◆ **Passage**:
- - - - - - -
The life of a 21st Centurary Person: The Connected Generation


I was listening to a Webinar the other day which spoke about the ‘Connected Generation’. These are the people that have grown up using technology and in some cases don’t know anything but how to be connected. When I saw this picture on my Facebook I couldn’t help but think of that. In many ways I’m very much a part of this generation, though not as much as the younger people of today. My parents got their first computer in the late 1980s, I was born in 1990, they gt the internet in about 1996 or there about. I literally grew up with a computer in the house. Some of my earliest memories are playing Pacman on a Microsoft Dos computer, of mum sitting in the front room in one of the earliest houses we lived in (I was perhaps 3 at the time?) working on her University work. I got my first computer a few months after I turned 10 as the school required us to have one.


Even as I sit here typing this blog post up I have my phone next to me with email I’m checking, my iPad on my other side with some websites, other email and games I’m playing and I have five tabs open in this browser – a surprisingly small number for me. Besides all of that I have a Jawbone (a type of Fitbit), an eReader and an iPod. I use a computer for the majority of my work, for my uni work, for my volunteer positions and oh for my hobbies too. While I am a veracious reader I spend a LOT of my free time on my laptop. So do my house mates and many of my friends.
- - - - - - -
◆ **Aim of the task**:
Decide whether each of these statements agrees with the blog post about the Connected Generation, answering yes or no and quoting the deciding words exactly: (a) The writer's parents had a computer before the writer was born. (b) The writer got a first computer before turning 10. (c) The writer has five tabs open in the browser while typing the post.

◆ **The data**:
- - - - - - -
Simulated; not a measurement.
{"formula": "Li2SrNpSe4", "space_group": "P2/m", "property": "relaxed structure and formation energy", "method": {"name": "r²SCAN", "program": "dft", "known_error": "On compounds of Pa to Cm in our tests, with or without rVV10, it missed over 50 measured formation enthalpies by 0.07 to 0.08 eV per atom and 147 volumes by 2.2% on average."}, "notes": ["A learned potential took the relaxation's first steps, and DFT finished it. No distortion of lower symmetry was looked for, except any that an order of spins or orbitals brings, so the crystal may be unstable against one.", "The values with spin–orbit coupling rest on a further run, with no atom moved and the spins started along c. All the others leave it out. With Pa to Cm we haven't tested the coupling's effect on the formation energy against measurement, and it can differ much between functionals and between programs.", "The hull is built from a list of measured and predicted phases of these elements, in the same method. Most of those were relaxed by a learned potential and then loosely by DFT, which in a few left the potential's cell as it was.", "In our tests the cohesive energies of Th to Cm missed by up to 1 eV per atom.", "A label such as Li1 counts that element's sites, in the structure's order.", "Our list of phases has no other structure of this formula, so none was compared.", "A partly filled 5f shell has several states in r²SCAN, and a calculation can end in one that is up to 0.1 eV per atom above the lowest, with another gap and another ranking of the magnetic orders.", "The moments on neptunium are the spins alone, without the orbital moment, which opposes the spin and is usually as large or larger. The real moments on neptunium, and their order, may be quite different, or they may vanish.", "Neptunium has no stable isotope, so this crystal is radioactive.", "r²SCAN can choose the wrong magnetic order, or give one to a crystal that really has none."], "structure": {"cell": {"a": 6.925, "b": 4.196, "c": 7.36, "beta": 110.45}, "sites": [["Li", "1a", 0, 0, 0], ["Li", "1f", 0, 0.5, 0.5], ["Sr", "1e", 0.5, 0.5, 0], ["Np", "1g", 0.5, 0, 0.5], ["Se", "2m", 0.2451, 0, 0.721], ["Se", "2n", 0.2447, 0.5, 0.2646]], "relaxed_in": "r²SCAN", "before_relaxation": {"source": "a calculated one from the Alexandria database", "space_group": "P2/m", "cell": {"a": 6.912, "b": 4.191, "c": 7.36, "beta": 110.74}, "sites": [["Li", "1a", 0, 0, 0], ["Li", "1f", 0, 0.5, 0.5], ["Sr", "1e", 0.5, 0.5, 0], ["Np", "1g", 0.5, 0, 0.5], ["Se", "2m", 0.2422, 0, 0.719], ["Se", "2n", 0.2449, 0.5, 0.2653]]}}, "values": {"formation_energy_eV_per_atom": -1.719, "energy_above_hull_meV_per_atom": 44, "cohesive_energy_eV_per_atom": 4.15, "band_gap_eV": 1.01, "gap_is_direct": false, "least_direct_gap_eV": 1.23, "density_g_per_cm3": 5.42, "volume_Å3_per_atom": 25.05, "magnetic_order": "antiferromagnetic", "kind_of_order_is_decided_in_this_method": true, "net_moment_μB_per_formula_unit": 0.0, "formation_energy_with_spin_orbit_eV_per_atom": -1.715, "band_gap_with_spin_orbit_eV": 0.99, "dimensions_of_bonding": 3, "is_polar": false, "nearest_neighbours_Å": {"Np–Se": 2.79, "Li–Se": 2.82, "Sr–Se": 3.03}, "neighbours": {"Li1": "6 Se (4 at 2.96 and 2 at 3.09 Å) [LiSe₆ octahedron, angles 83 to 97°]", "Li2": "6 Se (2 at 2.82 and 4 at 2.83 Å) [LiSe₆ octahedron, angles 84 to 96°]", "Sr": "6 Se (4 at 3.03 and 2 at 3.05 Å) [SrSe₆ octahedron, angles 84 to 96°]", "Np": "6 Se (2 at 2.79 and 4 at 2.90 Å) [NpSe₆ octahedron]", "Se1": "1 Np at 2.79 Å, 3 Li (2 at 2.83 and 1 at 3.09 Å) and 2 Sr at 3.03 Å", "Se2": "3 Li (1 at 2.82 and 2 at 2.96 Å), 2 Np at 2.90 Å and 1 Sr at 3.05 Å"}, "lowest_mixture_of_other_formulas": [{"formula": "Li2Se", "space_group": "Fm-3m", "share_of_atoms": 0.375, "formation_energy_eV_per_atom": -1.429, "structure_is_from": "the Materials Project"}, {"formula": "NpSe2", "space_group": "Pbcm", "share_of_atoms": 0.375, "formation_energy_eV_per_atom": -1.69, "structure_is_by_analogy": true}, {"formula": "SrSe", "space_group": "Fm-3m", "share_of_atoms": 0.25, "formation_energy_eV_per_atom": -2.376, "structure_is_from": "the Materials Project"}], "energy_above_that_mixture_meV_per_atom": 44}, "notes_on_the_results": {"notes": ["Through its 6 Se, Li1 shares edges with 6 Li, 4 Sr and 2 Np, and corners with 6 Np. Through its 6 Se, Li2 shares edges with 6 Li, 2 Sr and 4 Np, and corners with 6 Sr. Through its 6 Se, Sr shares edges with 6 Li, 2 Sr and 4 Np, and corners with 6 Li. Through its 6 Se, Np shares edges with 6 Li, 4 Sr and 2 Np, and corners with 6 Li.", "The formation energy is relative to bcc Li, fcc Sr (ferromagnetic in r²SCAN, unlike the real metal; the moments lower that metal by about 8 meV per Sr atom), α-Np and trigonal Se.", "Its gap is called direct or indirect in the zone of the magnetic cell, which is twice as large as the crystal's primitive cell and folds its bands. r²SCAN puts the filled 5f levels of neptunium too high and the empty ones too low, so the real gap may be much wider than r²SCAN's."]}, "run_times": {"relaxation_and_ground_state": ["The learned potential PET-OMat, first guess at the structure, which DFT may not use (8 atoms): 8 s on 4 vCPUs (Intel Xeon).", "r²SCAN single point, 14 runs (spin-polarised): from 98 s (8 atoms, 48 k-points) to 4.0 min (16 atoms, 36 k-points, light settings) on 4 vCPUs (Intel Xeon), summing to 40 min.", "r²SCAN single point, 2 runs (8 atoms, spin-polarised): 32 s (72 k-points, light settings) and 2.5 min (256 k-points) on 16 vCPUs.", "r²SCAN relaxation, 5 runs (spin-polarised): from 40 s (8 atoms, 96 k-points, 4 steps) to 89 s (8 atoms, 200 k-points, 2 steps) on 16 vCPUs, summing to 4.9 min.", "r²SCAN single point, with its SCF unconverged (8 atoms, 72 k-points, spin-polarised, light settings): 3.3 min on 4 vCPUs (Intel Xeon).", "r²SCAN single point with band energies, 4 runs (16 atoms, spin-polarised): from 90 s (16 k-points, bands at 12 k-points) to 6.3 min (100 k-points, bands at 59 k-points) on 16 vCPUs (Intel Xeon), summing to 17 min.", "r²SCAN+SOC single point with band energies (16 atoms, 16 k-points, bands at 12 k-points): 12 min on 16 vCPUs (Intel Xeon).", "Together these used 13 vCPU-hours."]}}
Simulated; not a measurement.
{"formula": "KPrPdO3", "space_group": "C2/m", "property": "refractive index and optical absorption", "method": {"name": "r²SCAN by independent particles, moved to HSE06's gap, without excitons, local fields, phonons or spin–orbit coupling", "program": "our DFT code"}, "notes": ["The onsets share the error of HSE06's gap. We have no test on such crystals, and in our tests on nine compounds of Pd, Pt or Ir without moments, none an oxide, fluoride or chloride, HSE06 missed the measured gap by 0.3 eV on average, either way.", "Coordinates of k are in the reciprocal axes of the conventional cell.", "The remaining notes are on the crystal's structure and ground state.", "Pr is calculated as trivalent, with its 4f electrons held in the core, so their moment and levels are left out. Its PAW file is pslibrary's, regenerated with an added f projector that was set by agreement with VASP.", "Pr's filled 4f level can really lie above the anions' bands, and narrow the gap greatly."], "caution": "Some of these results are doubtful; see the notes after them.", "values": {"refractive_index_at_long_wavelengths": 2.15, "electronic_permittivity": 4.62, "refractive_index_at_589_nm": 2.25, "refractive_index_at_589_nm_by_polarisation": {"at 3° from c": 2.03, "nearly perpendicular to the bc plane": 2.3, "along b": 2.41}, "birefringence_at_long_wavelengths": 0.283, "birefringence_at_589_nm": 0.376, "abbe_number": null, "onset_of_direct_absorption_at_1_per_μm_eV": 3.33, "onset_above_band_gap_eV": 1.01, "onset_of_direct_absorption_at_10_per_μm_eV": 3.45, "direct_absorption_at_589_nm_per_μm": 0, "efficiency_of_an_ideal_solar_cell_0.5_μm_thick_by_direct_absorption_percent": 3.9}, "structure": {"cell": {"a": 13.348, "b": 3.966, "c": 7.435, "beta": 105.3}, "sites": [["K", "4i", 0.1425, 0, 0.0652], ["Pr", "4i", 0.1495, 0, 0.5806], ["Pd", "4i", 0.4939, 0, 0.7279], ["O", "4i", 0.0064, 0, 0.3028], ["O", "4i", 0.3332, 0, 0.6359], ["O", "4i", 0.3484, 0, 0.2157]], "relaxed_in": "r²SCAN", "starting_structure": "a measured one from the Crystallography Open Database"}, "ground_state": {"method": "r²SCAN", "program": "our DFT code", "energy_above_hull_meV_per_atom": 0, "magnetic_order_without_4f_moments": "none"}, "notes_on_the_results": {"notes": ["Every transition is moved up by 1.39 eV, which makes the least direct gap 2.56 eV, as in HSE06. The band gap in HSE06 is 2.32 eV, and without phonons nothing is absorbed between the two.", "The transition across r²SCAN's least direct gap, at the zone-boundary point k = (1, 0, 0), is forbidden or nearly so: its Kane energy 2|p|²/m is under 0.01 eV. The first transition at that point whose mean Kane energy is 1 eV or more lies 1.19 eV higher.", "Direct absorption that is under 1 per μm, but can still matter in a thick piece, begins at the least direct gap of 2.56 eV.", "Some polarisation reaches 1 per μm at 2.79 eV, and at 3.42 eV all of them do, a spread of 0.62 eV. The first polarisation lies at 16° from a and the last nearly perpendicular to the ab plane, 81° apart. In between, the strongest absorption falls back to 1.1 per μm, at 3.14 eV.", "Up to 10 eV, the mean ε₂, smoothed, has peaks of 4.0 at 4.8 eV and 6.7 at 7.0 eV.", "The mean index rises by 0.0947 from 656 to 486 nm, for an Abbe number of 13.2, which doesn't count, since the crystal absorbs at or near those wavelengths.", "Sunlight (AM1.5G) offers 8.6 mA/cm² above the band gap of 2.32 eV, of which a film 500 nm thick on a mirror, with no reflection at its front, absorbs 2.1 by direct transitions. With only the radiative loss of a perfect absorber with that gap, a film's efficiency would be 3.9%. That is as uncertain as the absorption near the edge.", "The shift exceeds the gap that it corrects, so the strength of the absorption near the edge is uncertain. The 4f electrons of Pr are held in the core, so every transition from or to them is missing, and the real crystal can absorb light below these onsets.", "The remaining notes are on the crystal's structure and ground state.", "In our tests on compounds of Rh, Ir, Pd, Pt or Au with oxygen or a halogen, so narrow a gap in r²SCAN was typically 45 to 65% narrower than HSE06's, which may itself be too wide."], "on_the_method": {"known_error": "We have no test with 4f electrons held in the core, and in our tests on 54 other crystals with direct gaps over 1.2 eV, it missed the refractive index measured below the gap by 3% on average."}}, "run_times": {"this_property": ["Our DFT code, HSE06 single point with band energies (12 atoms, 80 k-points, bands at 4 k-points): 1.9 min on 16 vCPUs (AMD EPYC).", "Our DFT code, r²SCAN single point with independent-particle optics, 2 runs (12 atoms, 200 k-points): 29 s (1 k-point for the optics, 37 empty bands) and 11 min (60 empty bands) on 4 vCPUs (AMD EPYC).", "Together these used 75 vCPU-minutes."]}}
- - - - - - -
◆ **Result**:
(a) Yes: "My parents got their first computer in the late 1980s, I was born in 1990"
(b) No: "I got my first computer a few months after I turned 10"
(c) Yes: "I have five tabs open in this browser"